The differentiation policy led by the European Union (EU) distinguishes between the sovereign State of Israel within the 1967 borders and the occupied territories. The BDS Movement calls for what its initials stand for – boycott, sanctions and divestment – to be inflicted upon the whole State of Israel. Although they differ in essence, public discourse in Israel often confuses the two – whether unintentionally, stemming from ignorance, or intentionally because of certain political views. This paper aims to draw a clear distinction between the two policies in order to enable a more nuanced, less impassioned and more conducive dialogue in Israel and with the EU, along with an uncompromising fight against the BDS movement.
The EU’s differentiation policy seeks to maintain trade and cooperation with the State of Israel within its 1967 borders, in adherence to international law and Europe’s consumer protection laws – unlike the BDS movement that seeks to boycott and sanction the entire State of Israel. Recognizing the value of EU-Israel relationship, the EU’s differentiation policy aims to incentivize Israel to resume negotiations with the Palestinians. The BDS movement, on the other hand, sets goals (such as revoking the right of return and abrogating the Law of Return) that if fully achieved would mean Israel’s end as a Jewish state. The differentiation policy includes an element of normative condemnation but not delegitimization of the State of Israel as a whole, as espoused by the BDS movement. Whereas the differentiation policy implements existing international law, the BDS movement aspires to change the international perception of Israel even within its 1967 borders.

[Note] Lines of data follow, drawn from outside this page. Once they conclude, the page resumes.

DFT results

crystal, space group, functional, result
Sr2Rh3PdSb4, P-4m2, r²SCAN, states at Fermi level with spin-orbit coupling 0.51 per eV per atom
tetragonal V2Pd9Au, "P4/mmm, no. 123", r²SCAN, calculated band gap 0.0 eV
GdPuBr6, C2, r2SCAN+rVV10, magnetisation 0.081 T
hexagonal Sc4GaSnN2, "P-6m2, no. 187", r²SCAN, field gradient Vzz (Ga) -18.5 ×10²¹ V/m²; field gradient's asymmetry (Ga) 0.00; quadrupole coupling size (Ga) 76.6 MHz; highest NQR line (Ga) 38.3 MHz; field gradient Vzz (Sn) -32.8 ×10²¹ V/m²; field gradient's asymmetry (Sn) 0.00
orthorhombic Pd4Ge, "Cmmm, no. 65", r²SCAN, volume 16 Å³ per atom
C4H16I4N2O2Pb, P21/c, r2SCAN+rVV10, elastic constant (C44) 7.8 GPa; elastic constant (C55) 6.1 GPa; elastic constant (C66) 6.4 GPa; elastic constant (C15) -0.1 GPa; elastic constant (C25) -0.3 GPa; elastic constant (C35) 1.6 GPa
monoclinic RbCu2ICl2, "P21/m, no. 11", r2SCAN+rVV10, hole mass (at 2° from c) 3.4 m_e; hole mass (along b) 5.8 m_e
monoclinic Ba6P2O, "P21/c, no. 14", HSE, calculated band gap 0.0 eV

Currently, the economic implications of both the differentiation policy and the BDS movement are negligible. However, in the long term, the threat posed by the BDS activities is greater than that of the differentiation policy, since the BDS is not limited to the settlements. The UN recently issued a list of companies operating in the settlements, which could serve in the future to boycott the settlements and damage major companies that play a significant role in Israel’s economy. The EU does not see any connection between its differentiation policy and the BDS movement, to which some European states oppose.